Let $E_1: \frac{x^2}{4} + \frac{y^2}{1} = 1$ and $E_2: \frac{x^2}{6} + \frac{y^2}{3} = 1$ be the equation of the ellipses.
Let $R(h, k)$ be the point of tangent on $E_1$
Then let $L_1: y – k = m(x – h)$ be a line passing through two points $P$ and $Q$ on the outer ellipse. This line is tangential to $E_1$ at $R$.
To find the slope of the tangent at $R$ we take the derivative of $E_1$ at $R$.
$$m = \frac{-h}{4k}$$
$$y – k = \frac{-h}{4k}(x – h)$$
$$ h^2 + 4k^2 = 4ky + hx \tag{1}$$
We know that $R(h, k)$ satisfies $E_1$. Hence, $$h^2 + 4k^2 = 4 \tag{2}$$
$(1)$ and $(2)$ implies,
$$4ky + hx = 4 \tag{3}$$
$(3)$ is the equation of the tangent to $E_1$ at $R$.
I don't know how to proceed further.
I can think of various approaches, but can't work it out.
- Proving that the point of intersection of the two tangents lies on a circle of diameter $PQ$. (We know that angle in a semicircle is $90$ degrees).
- We can prove that product of slopes of the two tangents to $E_2$ is $-1$.
Best Answer
It is well known that the locus of points where two perpendicular tangent to the ellipse cross each other is a circle, called the director circle of the ellipse, whose radius is $r=\sqrt{a^2+b^2}=3$ in our case.

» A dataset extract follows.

When the reaction MoCl5 → MoCl4* + Cl* (opening one of the surface's Si-N bonds) on amorphous Si3N4 functionalized with fluorine at 4.3 atoms/nm² and NH at 4.3 groups/nm² (lateral cell area: 1.16 nm²) is calculated with r²SCAN+rVV10 (remark: this method missed its lab check on barriers; its edge-sharing tetrahedra may be unusually reactive; one patch of a glass that a learned potential made; the slab has a lower form), the activation barrier (from the adsorbed state) is 0.53 eV and the transition-state energy (relative to the separated reactants) is -0.46 eV. When the ligand transfer F* + Al(CH3)3 → CH3* + AlF(CH3)2, which hands CH3 to a top Al atom (originally bonded to 2 O and 2 F) on fluorinated α-Al2O3(0001), with 10.2 F per nm² (1.37 nm² cell) is calculated with RPBE//r²SCAN+rVV10 (remark: r2SCAN+rVV10 missed its lab check on barriers; a higher saddle may lie on the way; the saddle may be that of another motion; the starting site has a lower form), the activation barrier (from the adsorbed state) is 0.11 eV, the transition-state energy (relative to the separated reactants) is -0.29 eV, the reverse barrier (from the adsorbed products) is 0.15 eV and the overall barrier (largest rise from any state to a later one, desorption included) is 0.11 eV. When the etch step *RuO + *F → RuOF(g) (the Ru is an adatom, and takes F from the terrace) on Ru(0001) with 8.9×10¹⁴ F/cm² on its terrace (lateral cell area of 1.01 nm²) is calculated with r²SCAN+rVV10 (remark: not checked against measurements; a structure isn't fully relaxed), the activation barrier (from the start of the path) is 0.02 eV and the reverse barrier (from the adsorbed products) is 1.10 eV. When the reaction MoCl5 → MoCl5* (in which the surface's Si-Si bond parts) on Si(100)-(2×1), with one H on each dimer atom (1.18 nm² cell) is calculated with HSE06-D3(BJ)//r²SCAN+rVV10 (remark: r2SCAN+rVV10 missed its lab check on barriers; a spin crossing wasn't calculated; a structure isn't fully relaxed; other bonds change too), the activation barrier (from the adsorbed state) is 0.66 eV and the transition-state energy (relative to the separated reactants) is -0.34 eV. When the reaction O-H* + ZrCp(NMe2)3 → O-Zr(C5H5)(NMe2)2* + HNMe2 (first ligand exchange) on hydroxylated monoclinic ZrO2(001) with 7.5 bridging OH/nm² (1.07 nm² slab cell) is calculated with HSE06-D3(BJ)//r²SCAN+rVV10 (remark: r2SCAN+rVV10 missed its lab check on barriers), the activation barrier (from the adsorbed state) is 0.14 eV, the transition-state energy (relative to the separated reactants) is -1.42 eV and the reverse barrier (from the adsorbed products) is 0.24 eV. We ran ωB97M-V//r²SCAN+rVV10 with a CCSD(T) cluster correction on the reaction Cl* + H* → HCl(g) (recombinative desorption) at the two atoms of one dimer (Si-Cl and Ge-H) on otherwise H-covered Si0.75Ge0.25(001)-2×1, strained to the lattice of Si (−1.0%) (2.36 nm² cell) (remark: r2SCAN+rVV10 missed its lab check on barriers; no saddle was found; one random arrangement of the alloy) and found that its activation barrier is 2.66 eV. When the reaction Si-N + HBr → Si-Br + H-N of one molecule with one Si-N bond in Si36N22C28H54 model of a-SiCN:H at 39 at% H (at the bond site of the lowest-energy saddle point identified) is calculated with rev-vdW-DF2 on r²SCAN+rVV10 geometries (remark: barely checked against measurements; the glass is a bond-switching model; probably about 0.2 eV too low, to judge by coupled cluster on molecules), the activation barrier (from the molecule's lowest state beside the bond) is 0.30 eV. When the reaction APTES → C9H22NO3Si* + H* (by N-H scission, with the H going to the surface's N; APTES = (3-aminopropyl)triethoxysilane) on pristine (100) surface of TiN (lateral cell area: 1.16 nm²) is calculated with r²SCAN+rVV10 (remark: this method missed its lab check on barriers; crowded by its periodic images), the activation barrier (from the adsorbed state) is 1.49 eV and the transition-state energy (relative to the separated reactants) is -1.49 eV. When the reaction WF6 → WF5* + F* (with further changes of bonds) on disordered RuO2 layer on Ru(0001), with 3.8 OH per nm² (a model of ruthenium's native oxide) (1.57 nm² cell) is calculated with rev-vdW-DF2//r²SCAN+rVV10 (remark: r2SCAN+rVV10 missed its lab check on barriers; includes a rearrangement of the surface; its electronic state is in doubt; one patch of a glass that a learned potential made), the activation barrier (from the adsorbed state) is 0.50 eV. We ran RPBE//r²SCAN+rVV10 on the reaction AsH3(g) → AsH2* + H* (dissociative adsorption) at the two atoms of one dimer (bare Ge and bare Ge) on clean Si(001)-2×1 capped by two atomic layers of Ge (2.36 nm² slab cell) (remark: r2SCAN+rVV10 missed its lab check on barriers) and found that its activation barrier (from the adsorbed state) is 0.79 eV, its transition-state energy (relative to the separated reactants) is 0.61 eV and its reverse barrier is 1.55 eV. When the reaction N2H4(g) → NH2* + NH2* (dissociative adsorption; NH2 goes to the Ga rest atom and NH2 to the Ga adatom) at an adatom and the nearest rest atom (bare Ga and bare Ga) on clean Ga-adatom GaN(0001)-(2×2) surface (1.05 nm² slab cell) is calculated with r²SCAN+rVV10 (remark: this method missed its lab check on barriers), the activation barrier (from the adsorbed state) is 1.15 eV, the transition-state energy (relative to the separated reactants) is -0.75 eV and the reverse barrier is 3.18 eV. When the reaction MoCl5 → MoCl4* + Cl* (dissociative adsorption) on Cu(110) clean surface (1.08 nm² slab cell) is calculated with rev-vdW-DF2//r²SCAN+rVV10 (remark: r2SCAN+rVV10 missed its lab check on barriers), the activation barrier (from the adsorbed state) is 0.21 eV, the transition-state energy (relative to the separated reactants) is -3.62 eV and the reverse barrier is 0.60 eV. When the etch step (*O)4Si + H2O(g) → (*O)3Si(OH) + *OH (H2O breaking the Si-O back bond) on bare α-quartz SiO2(0001), closed by siloxane bridges (periodic slab with a lateral area of 1.44 nm²) is calculated with r²SCAN+rVV10 (remark: this method missed its lab check on barriers; a higher saddle may lie on the way), the activation barrier (from the adsorbed state) is 2.40 eV, the transition-state energy (relative to the separated reactants) is 2.20 eV and the reverse barrier (from an intermediate) is 0.59 eV. We ran rev-vdW-DF2//r²SCAN+rVV10 on the reaction MoO2Cl2 → MoO2Cl* + Cl* (dissociative adsorption) on bare InP(110) (1.47 nm² cell) (remark: r2SCAN+rVV10 missed its lab check on barriers) and found that its activation barrier (from the adsorbed state) is 0.07 eV, its transition-state energy (relative to the separated reactants) is -1.27 eV and its reverse barrier is 0.45 eV. When the reaction Ge-H* + PCl3 → Ge-Cl* + PHCl2 on H-terminated Ge(100)-(2×1), one H per surface dimer atom (lateral cell area: 1.28 nm²) is calculated with HSE06-D3(BJ)//r²SCAN+rVV10 (remark: r2SCAN+rVV10 missed its lab check on barriers), the activation barrier (from the adsorbed state) is 1.23 eV and the transition-state energy (relative to the separated reactants) is 0.75 eV. We ran r²SCAN on r²SCAN+rVV10 geometries on the reaction Si-O + NH3 → Si-NH2 + H-O of one molecule with one Si-O bond in fluorinated silicate glass (SiOF) containing 7 at.% F (Si36F8O68 cell) (attack at Si 4-fold coordinated by O, leaving O 2-fold coordinated by Si with a 123° bond angle, one 1.63 Å bond chosen for low TS and product energies) (remark: barely checked against measurements; the glass is a bond-switching model; other bonds change too; probably about 0.2 eV too low, to judge by coupled cluster on molecules; includes the molecule's move from another atom, where it may react more easily) and found that its activation barrier (from the molecule's lowest state beside the bond) is 0.84 eV. When the ligand transfer F* + BCl3 → Cl* + BFCl2, which hands Cl to a top Zn atom (originally bonded to 4 F and 1 O) on F-terminated wurtzite ZnO(10-10) with 11.9 F/nm² (lateral cell area of 1.34 nm²) is calculated with r²SCAN+rVV10 (remark: this method missed its lab check on barriers; a higher saddle may lie on the way; no saddle was found; the surface is metastable, as it has a lower form), the activation barrier (from the start of the path) is 0.00 eV and the overall barrier (largest rise from any state to a later one, desorption included) is 0.43 eV. When the reaction C4H9S* → C4H8 + S* + H* at a full inhibitor layer of butanethiol (bound by BuSH + OH* → C4H9S* + H2O; 2.7 per nm²) on amorphous TiO2 with 4.1 OH per nm² (1.46 nm² cell) is calculated with rev-vdW-DF2//r²SCAN+rVV10 (remark: r2SCAN+rVV10 missed its lab check on layers' densities and losses; one patch of a glass that a learned potential made), the activation barrier is 1.99 eV. When the reaction Si-O + H2O → Si-OH + H-O of one molecule with one Si-O bond in amorphous Na2Si2O5 (at one 1.57 Å bond picked for a low transition state, with the attacked Si bonded to 4 O, and the leaving O to 1 Si and 3 Na at angles of 119°, 119° and 120° to the bond) is calculated with rev-vdW-DF2 on r²SCAN+rVV10 geometries (remark: barely checked against measurements; a learned potential made the glass; other bonds change too; probably about 0.2 eV too low, to judge by coupled cluster on molecules; the search is unsure in glasses with a metal; includes the molecule's move from another atom, where it may react more easily; the attacked bond doesn't fully break), the activation barrier (from the molecule's lowest state beside the bond) is 1.19 eV. When the reaction Si-O + H2O → Si-OH + H-O of one molecule with one Si-O bond in HfSiO4 (amorphous) (one scissile bond (1.59 Å, chosen for a low TS), attacked Si center bound to 4 O, leaving-group O to 1 Si and 1 Hf at 117° to the scissile bond) is calculated with rev-vdW-DF2 on r²SCAN+rVV10 geometries (remark: barely checked against measurements; a learned potential made the glass; other bonds change too; probably about 0.2 eV too low, to judge by coupled cluster on molecules; the search is unsure in glasses with a metal; includes the molecule's move from another atom, where it may react more easily; the attacked bond doesn't fully break), the activation barrier (from the molecule's lowest state beside the bond) is 1.37 eV. When the etch step HF(g) → F (on 3 Co) + H (on 3 Co) (HF breaking its H-F bond) on clean Co(0001) surface (lateral cell area of 0.84 nm²) is calculated with RPBE//r²SCAN+rVV10 (remark: not checked against measurements), the activation barrier (from the adsorbed state) is 0.61 eV, the transition-state energy (relative to the separated reactants) is 0.70 eV, the reverse barrier is 1.11 eV and the overall barrier (largest rise from any state to a later one) is 0.70 eV. We ran ωB97M-V//r²SCAN+rVV10 on the reaction O-H* + Zr(NMe2)4 → O-Zr(NMe2)3* + HNMe2 (first ligand exchange) on amorphous Ta2O5 with 4.7 OH groups per square nanometer (1.27 nm² slab cell) (remark: r2SCAN+rVV10 missed its lab check on barriers; a barrierless path may exist; a lower path may exist; one patch of a glass that a learned potential made) and found that its activation barrier (from the adsorbed state) is 0.06 eV, its transition-state energy (relative to the separated reactants) is -1.55 eV and its reverse barrier (from the adsorbed products) is 0.66 eV. We ran HSE06-D3(BJ)//r²SCAN+rVV10 on the reaction H(g) + H* → H2(g) (abstraction by a radical) at a surface C atom on H-covered diamond(001)-2×1 (1.01 nm² cell) (remark: r2SCAN+rVV10 missed its lab check on barriers) and found that its activation barrier (from the adsorbed state) is 0.24 eV, its transition-state energy (relative to the separated reactants) is 0.25 eV, its reverse barrier (from the adsorbed products) is 0.22 eV and its overall barrier (largest rise from any state to a later one, desorption included) is 0.25 eV. We ran HSE06-D3(BJ)//r²SCAN+rVV10 on the reaction Sn (adatom) + Ga (top layer) → Sn (top layer) + Ga (adatom) (an adatom's exchange into the top layer) on unpassivated clean GaAs(110) surface (1.35 nm² slab cell) (remark: not checked against measurements) and found that its activation barrier is 1.24 eV and its reverse barrier is 1.36 eV.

We can then revert the proof: taken any point $(h,k)$ on the director circle (hence $h^2+k^2=9$), its chord of contact $PQ$ to ellipse $E_2$ has the simple equation $$ {hx\over6}+{ky\over3}=1 $$ and it then suffices to show that this line is tangent to ellipse $E_1$ for all values of $(h,k)$. In fact, substituting $y$ from the above equation into the equation of $E_1$ yields the resolvent equation $$ \left({3\over2}x-h\right)^2=0 $$ with a single solution $x=2/3 h$. That completes the proof.